Taking the difference of the left and right hand side Taylor expansions show that the two step equation is of order two since the terms match up to order 2.

${\displaystyle x_{i+2}-3x_{i+1}+2x_{i}-\Delta t\cdot \left[{\frac {13}{12}}f(t_{i+2},x_{i+2})-{\frac {5}{3}}f(t_{i+1},x_{i+1})-{\frac {5}{12}}f(t_{i},x_{i})\right]={\mathcal {O}}(\Delta t^{3})\!\,}$

Notice that the order 3 term on the left hand side differs from the order 3 term on the right hand side. (${\displaystyle {\frac {5}{6}}\neq {\frac {4}{3}}\!\,}$)

Our two-step equation is stable if the roots of the equation

${\displaystyle \lambda ^{2}-3\lambda +2=0\!\,}$

Satisfy ${\displaystyle |\lambda _{j}|\leq 1\!\,}$, and if ${\displaystyle |\lambda _{j}|=1\!\,}$, then it must be a simple root.

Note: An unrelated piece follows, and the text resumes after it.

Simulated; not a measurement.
{"formula": "Ba3P3O10Cl", "space_group": "Pca2_1", "property": "the gap and the moments in a hybrid functional", "method": {"name": "a hybrid functional, starting from the crystal as relaxed in r²SCAN", "program": "dft", "settings": {"hybrid": "r2SCANh"}, "run_in": "r²SCANh", "as_run": ["The DFT code calculated the crystal as relaxed in r²SCAN, with no atom moved, in r²SCANh, which has 10% exact exchange at every range, with the rest of exchange and correlation from r²SCAN."], "in_general": "Bands and any moments are made self-consistent in the hybrid from the ground state's magnetic order, with atoms held and without spin–orbit coupling. The less a crystal screens, the more exact exchange it needs. In our tests against 125 nonmagnetic solids' measured gaps, HSE06 was mostly nearer where PBE0 gave under 5 eV, which averaged 0.5 too wide. PBE0 was nearer above. Beyond 6.5 eV both fell short. The DFT code gives the levels and the moments, and our own scripts find the band edges among them."}, "notes": ["The DFT code calculated the crystal as relaxed in r²SCAN, with no atom moved, in r²SCANh, which has 10% exact exchange at every range, with the rest of exchange and correlation from r²SCAN."], "values": {"band_gap_by_r²SCANh_in_eV": 6.86}, "structure": {"cell": {"a": 14.265, "b": 5.607, "c": 14.203}, "sites": [["Ba", "4a", 0.0582, 0.0126, 0], ["Ba", "4a", 0.1838, 0.5013, 0.4265], ["Ba", "4a", 0.2027, 0.9981, 0.7127], ["P", "4a", 0.0327, 0.4997, 0.6537], ["P", "4a", 0.0833, 0.5132, 0.8605], ["P", "4a", 0.1789, 0.4904, 0.1306], ["O", "4a", 0.0085, 0.5159, 0.9361], ["O", "4a", 0.0243, 0.5377, 0.7637], ["O", "4a", 0.0484, 0.2415, 0.6315], ["O", "4a", 0.0686, 0.4099, 0.1247], ["O", "4a", 0.0988, 0.6769, 0.6103], ["O", "4a", 0.1381, 0.2809, 0.8577], ["O", "4a", 0.1469, 0.731, 0.8652], ["O", "4a", 0.1864, 0.7347, 0.0854], ["O", "4a", 0.2096, 0.4855, 0.2322], ["O", "4a", 0.2219, 0.2904, 0.072], ["Cl", "4a", 0.1204, 0.9979, 0.3605]], "relaxed_in": "r²SCAN", "starting_structure": "a measured one from the Crystallography Open Database"}, "notes_on_the_results": {"notes": ["Band gap (r²SCANh): 6.86 eV, direct, at Γ. r²SCAN's own gap is 6.02 eV, and direct."]}, "run_times": {"this_calculation": ["r²SCANh single point with band energies (68 atoms, 4 k-points, bands at 6 k-points): 4.1 min on 32 vCPUs (AMD EPYC)."]}}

Since ${\displaystyle \lambda ^{2}-3\lambda +2=(\lambda -1)(\lambda -2)=0\!\,}$ yields the roots 1 and 2, the two-step equation is not stable.

A multi-step method is convergent if and only if it is stable and consistent. Our two-step equation is not stable, hence not guaranteed to converge.